Adults and Teenagers Juggle and Prioritize
As we manage our busy lives, we have ample opportunities to practice our skills by juggling family, work, home and social obligations. Even middle and high school students are beginning to hone their skills by navigating their daily schedules with multiple homework assignments, extra-curriculars and longer term projects and—when needed—prioritizing tasks to meet deadlines. As the pace of their life gets faster, their executive function skills become vital to keep up with life’s demands.
Young Children Need to Develop These Coping Skills
When it comes to young children, how can a parent or teacher set the stage to build these important skills? By modeling. Young children need to see these skills in action in their day-to-day lives. Here are three ideas to promote Executive Functions skills in your young child:
- Talk about time & make it visible: We all know that young children have yet to develop a good sense of time, and we can help them begin to visualize time passing and how it affects the things they do. Talk through a task before you start – cleaning up a puzzle, for example. Ask them to estimate how long it will take. Show them how long that amount of time is on a clock (many clocks can be written on with dry erase markers and wiped off easily). Or use a visual TimeTimer; at Tobin we found these cool sandtimers from Lakeshore to see if their predictions were right or wrong. Did it take more time than they thought or less time? Make it a game to see if they can do a task in a certain amount of time, and help them begin to plan their own time (“five minutes to clean up before we go outside”).
- Walk through the steps of a multi-step project: In this way, you serve as the child’s prefrontal cortex by modeling the way we plan out a task. For example, if your child wants to paint, help them come up with all the items they need to paint a picture (the paint, brushes, paper, a smock, a table cover). Then walk them through collecting them all. They need lots of practice hearing and moving through the steps with you before they can take on tasks like this on their own. Cooking together is a great way to demonstrate all the preparatory steps you have to do before you can eat the product.
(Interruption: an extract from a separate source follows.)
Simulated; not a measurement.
{"formula": "CaSe", "space_group": "Fm-3m", "property": "the electronic and static permittivities, Born charges and optical vibrations at Γ", "method": {"name": "the dielectric response, starting from the crystal as relaxed in B3LYP", "program": "our DFT code", "run_in": "B3LYP", "by_quantity": ["birefringence: B3LYP, of the electrons alone, at long wavelengths; in size", "refractive index: B3LYP, of the electrons alone, at long wavelengths"], "in_general": "Perturbation theory gives the electronic permittivity and, except in most magnets, the Born charges. Where it can't take the ground state's functional, another stands in. Harmonic vibrations give the ions' part. Against measurements, r²SCAN's electronic permittivity was typically 5% off (HSE06's 2%), at worst 31% high or 66% low, and the top frequency 3%. Across 120 crystals, r²SCAN's static permittivity was typically 4% off below 20, and 21% above. Our DFT code gives the electrons' response and force constants. A repeat uses VASP. Our own scripts take slopes where runs give only forces or Berry phases, impose symmetry and sum rules, find the modes, and apply Gonze and Lee's formulas."}, "caution": "Some of these results are doubtful; see the notes after them.", "values": {"electronic_permittivity": 4.85, "static_permittivity": 12.0, "refractive_index": 2.202, "birefringence": 0, "lowest_optical_vibration_at_Γ_in_cm⁻¹": 164, "highest_vibration_at_Γ_without_the_longitudinal_shift_in_cm⁻¹": 164, "highest_vibration_at_Γ_with_the_longitudinal_shift_in_cm⁻¹": 257}, "structure": {"cell": {"a": 6.008}, "sites": [["Ca", "4a", 0, 0, 0], ["Se", "4b", 0.5, 0.5, 0.5]], "relaxed_in": "B3LYP", "starting_structure": "a measured one from the Crystallography Open Database"}, "notes_on_the_results": {"notes": ["Our DFT code calculated the response to a field and the vibrations at Γ by perturbation theory in B3LYP, for the relaxed crystal. The field's k-mesh was a little too coarse. So the response is corrected by two thirds of the change that r²SCAN shows from that mesh to a converged one, since HSE06's electronic permittivity changed by about that share in our tests. Uncorrected, its mean is 4.83.", "Electronic permittivity ε∞, with the ions held: 4.85. Well below the gap and above the vibrations, the mean gives a refractive index of 2.202.", "Born charges in e, as means over directions: Ca +2.36, Se −2.36.", "Static permittivity, with the ions free and the cell held: 12.0. The ions' part comes from the vibration at 164 cm⁻¹, whose kinetic energy is 66% Ca and 34% Se.", "Optical vibrations at Γ, without the longitudinal shift, in cm⁻¹: 164* (×3). Those marked * are infrared-active. With the field that a long polar wave brings, the highest frequency in any direction is 257 cm⁻¹."], "on_the_method": {"caveats": ["Our DFT code calculated the response to a field and the vibrations at Γ by perturbation theory in B3LYP, for the relaxed crystal. The field's k-mesh was a little too coarse. So the response is corrected by two thirds of the change that r²SCAN shows from that mesh to a converged one, since HSE06's electronic permittivity changed by about that share in our tests."]}}, "run_times": {"this_calculation": ["Our DFT code, B3LYP DFPT Γ-point phonons with their ground state (2 atoms, 6×6×6 k-mesh): 43 s on 16 vCPUs (Intel Xeon).", "Our DFT code, B3LYP single point (2 atoms, 4×4×4 k-mesh): 3 s on 16 vCPUs (Intel Xeon).", "Our DFT code, B3LYP DFPT permittivity and Born charges with their ground state, 2 runs (2 atoms): 6 s (4×4×4 k-mesh) and 11 s (6×6×6 k-mesh) on 16 vCPUs (Intel Xeon).", "Our DFT code, r²SCAN DFPT permittivity and Born charges with their ground state, 2 runs (2 atoms, 6×6×6 k-mesh): 5 s and 18 s (6×6×6 k-mesh for the field's response in a reduced basis) on 4 vCPUs (Intel Xeon).", "Together these used 18 vCPU-minutes."]}}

- Ask them for a plan before they jump into playing: If your child is in the sandbox and wants to make a cake or build a castle, encourage them to think deeper about the project. For example, who is the cake for? What will they decorate it with? Who lives in their castle? What does the person need in their castle? A tower? A lot of rooms? A place for horses? This process not only encourages them to think through a task, but to make a plan and figure out how to make it happen.
Children need a lot of practice to build these important life-skills – but it’s easy to incorporate this practice in your daily routine. Have fun!